The apple harvest is ready, so head on out and discover the Apple Pie Trail.
“It’s the perfect time to get outside and enjoy the trail because this year’s apple crop has plenty of sweetness and flavour,” says Kristin Ellis, trail development and marketing co-ordinator for Blue Mountain Village.
Best described as a culinary adventure trail, the award-=winning Apple Pie Trail is now in its ninth season.
“There’s so much to do,” says Ellis. “Apple picking and apple pie are just the beginning.”
Forty stops are along the 2016/17 trail, which features orchards, shops, restaurants, spas, cideries, wineries, breweries, galleries, museums and active adventures. The trail runs from Creemore to Collingwood to Blue Mountain Village, through the Beaver Valley and down to Thornbury and Meaford along the shores of Georgian Bay.
In addition to apple picking at local orchards, you can sample sweet and savoury apple dishes at area restaurants or relax over a glass of local cider.
“The local chefs really go all out to create some amazing dishes. This is culinary tourism at its best,” says Ellis.
Active adventures include the Pedal Paddle Tour, Paddle and Wine Tasting Tour, Wine and Cheese Boat Cruise, Helicopter and Wine Tasting and a Walk, and Waterfall and Wine Tour.
Businesses that produce or source Georgian Bay and Ontario apple products are permitted to join and all must offer a visitor experience.
“All products must be local to support agriculture within our area,” Ellis says.
The orchards that have taken root throughout Simcoe and Grey County are significant economic contributors to the area.
“With over 3,100 acres of production, this area is the biggest apple growing region of Canada – if you combine both acreage and poundage,” notes Ellis.

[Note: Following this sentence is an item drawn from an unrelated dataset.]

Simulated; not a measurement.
{"formula": "Ba2CuAg", "space_group": "Pmc2_1", "property": "Bader charges", "method": {"name": "r²SCAN, with Bader's analysis of the density", "program": "our DFT code", "known_error": "In our tests on over 100 crystals, our DFT code's and VASP's mean charges of an element differed by 0.01 e in the median, and by about 0.3 e at most, in perchlorates, where our DFT code's match a calculation with all the electrons."}, "notes": ["A Bader charge is not an oxidation state: in a salt it's usually smaller, and in an alloy it also counts how the atoms share the space.", "Our own script averages the atoms' charges, and gives any maximum of the density on a bond between two like atoms of a non-metal or metalloid to those atoms.", "Electrons between the atoms, as in an electride, count as an atom's unless the density has a maximum there."], "values": {"mean_charges_e": {"Ba": 1.03, "Cu": -0.96, "Ag": -1.11}, "mean_basin_volumes_Å3": {"Ba": 34.1, "Cu": 32.0, "Ag": 36.3}}, "structure": {"cell": {"a": 4.772, "b": 6.549, "c": 8.737}, "sites": [["Ba", "2a", 0, 0.1277, 0], ["Ba", "2b", 0.5, 0.3781, 0.3605], ["Cu", "2a", 0, 0.3435, 0.6493], ["Ag", "2b", 0.5, 0.1504, 0.708]], "relaxed_in": "r²SCAN", "starting_structure": "a calculated one from the Open Quantum Materials Database"}, "ground_state": {"method": "r²SCAN", "program": "our DFT code", "energy_above_hull_meV_per_atom": 42, "magnetic_order": "none"}, "run_times": {"this_property": ["Our DFT code, r²SCAN single point with Bader charges (8 atoms, 336 k-points): 70 s on 4 vCPUs (Intel Xeon)."]}}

From an innovative farming perspective, visitors find the area interesting. Some local orchards have shifted from the traditional apple tree to the new spindle-spine technique that triples (or more) the production per acreage and cuts down on sprays, picking costs and, due to more sun, produces a bigger, sweeter apple.
“It’s pretty cool to see because it looks like a wall of apple trees,” Ellis says.
The trail is open year round and best discovered over two to three days, either by foot in the town sections or by car, bike or motorcycle in the countryside.